Cotton futures edged to a fresh one-week low Tuesday as investors continued to take profits after the market's recent rally to more than seven-month highs. Traders also rolled out of the March contract and into May as the notice and delivery period for the former approaches, accounting for some of the pressure on the market. March cotton fell 61 to 81.13, and the May contract gained 32 to 82.89.
Crude-oil futures settled higher Tuesday, while gasoline and heating oil prices were stronger on anticipation of tightening supplies. March crude oil gained 47 cents to $96.64 a barrel. March distillates settled at a 16-week high, gaining 3.73 cents to $3.19 a gallon, and front-month gasoline rose 2.59 cents to $3.03 a gallon.

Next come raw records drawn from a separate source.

First-principles data

compound & symmetry & method & intensity reflection coefficient at 450 nm [%] & intensity reflection coefficient at 550 nm [%] & intensity reflection coefficient at 633 nm [%] & intensity reflection coefficient at 650 nm [%] \\
\hline
YScAu$_2$Ga$_2$ & P$\bar{3}$m1 & r2SCAN meta-GGA & 43 & 50 & 51 & 50 \\
CoRuSi & P4/nmm & r2SCAN meta-GGA & 48 & 51 & 53 & 53 \\
V$_2$IrB$_2$ & Pnnm & r2SCAN meta-GGA & 54 & 55 & 56 & 57 \\
LaCu$_2$Au$_{10}$ & Fmmm & r2SCAN meta-GGA & 50 & 59 & 66 & 67 \\
Ti$_3$Ta$_2$Mn$_3$ & Immm & r2SCAN meta-GGA & 47 & 51 & 54 & 54 \\
Zr3Mn3Ge2Si & P-62m & r2SCAN meta-GGA & 43 & 53 & 53 & 54 \\
Rh$_3$PtSn$_2$ & Pmc2$_1$ & r2SCAN meta-GGA & 49 & 55 & 57 & 58 \\
AlSnSe$_2$ & I4/mcm & r2SCAN+rVV10 & 26 & 26 & 38 & 40 \\
Mn$_2$NbAl & Fm$\bar{3}$m & r2SCAN meta-GGA & 52 & 48 & 50 & 51 \\
PdCuAl$_3$ & P3m1 & r2SCAN meta-GGA & 51 & 52 & 48 & 47 \\
Fe$_3$Al$_{13}$ & R3c & r2SCAN meta-GGA & 54 & 53 & 56 & 56 \\
Hf$_8$C$_3$N$_4$ & C2/m & r2SCAN meta-GGA & 40 & 50 & 55 & 55 \\
Sc2Zn5In & Cmcm & r2SCAN meta-GGA & 42 & 48 & 60 & 61 \\
Sc2NiIrGa4 & Amm2 & r2SCAN meta-GGA & 46 & 51 & 54 & 54 \\
Ta$_6$W & C2/m & r2SCAN meta-GGA & 45 & 44 & 47 & 49 \\
Pb$_2$EuS$_3$ & P$\bar{3}$m1 & r2SCAN+rVV10 & 34 & 28 & 27 & 27 \\
Zr$_2$PdZn$_6$ & P$\bar{3}$m1 & r2SCAN meta-GGA & 51 & 52 & 57 & 59 \\
PdPtZn$_2$ & P4/mmm & r2SCAN meta-GGA & 50 & 57 & 60 & 61 \\
Mn$_3$Co & I4/mmm & r2SCAN meta-GGA & 59 & 55 & 52 & 51 \\
Pt$_7$GaGe$_2$Bi$_2$ & I4/mmm & r2SCAN meta-GGA & 63 & 62 & 56 & 57 \\
Sr$_2$YbReO$_6$ & Fm$\bar{3}$m & r2SCAN meta-GGA & 11 & 10 & 8 & 9 \\
NbRh5Pt6 & Immm & r2SCAN meta-GGA & 71 & 71 & 71 & 72 \\
barium iridate & C2/c & r2SCAN meta-GGA & 19 & 21 & 20 & 20 \\
YAlGe & I4/mmm & r2SCAN meta-GGA & 49 & 49 & 52 & 53 \\
AgAu$_2$ & I4$_1$/amd & r2SCAN meta-GGA & 38 & 82 & 93 & 93 \\
Mg$_5$RhPt$_6$ & Immm & r2SCAN meta-GGA & 59 & 62 & 65 & 65 \\
ZrCu3Zn2 & P63/mmc & r2SCAN meta-GGA & 46 & 54 & 61 & 62 \\
NbV$_3$W$_2$ & Cmmm & r2SCAN meta-GGA & 56 & 57 & 56 & 55 \\
CuNiSe$_4$ & C2/m & r2SCAN meta-GGA & 62 & 70 & 71 & 71 \\
Ba$_2$Ag$_3$Ga$_4$Al & P$\bar{4}$m2 & r2SCAN meta-GGA & 50 & 56 & 62 & 62 \\
TaPtSi & Pnma & r2SCAN meta-GGA & 47 & 46 & 50 & 51 \\
Mg$_5$Ag$_4$ & I4/mmm & r2SCAN meta-GGA & 77 & 70 & 67 & 67 \\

Natural gas futures settled slightly higher Monday as forecasts for cold weather this week boosted expectations for a temporary rise in heating demand. March Natural gas gained 1.4 cents to$3.31.
On Wall Street, stocks climbed pushing the Dow back above 14,000 at one point yesterday after the market’s biggest sell-off since November as stronger than expected earnings brightened the profit picture. The Dow, was unable to hang on to the 14K mark, gained 99 to finish at 13,979, the Nasdaq closed at 3,171, up 40 and the S&P 500 gained 15 to 1,511.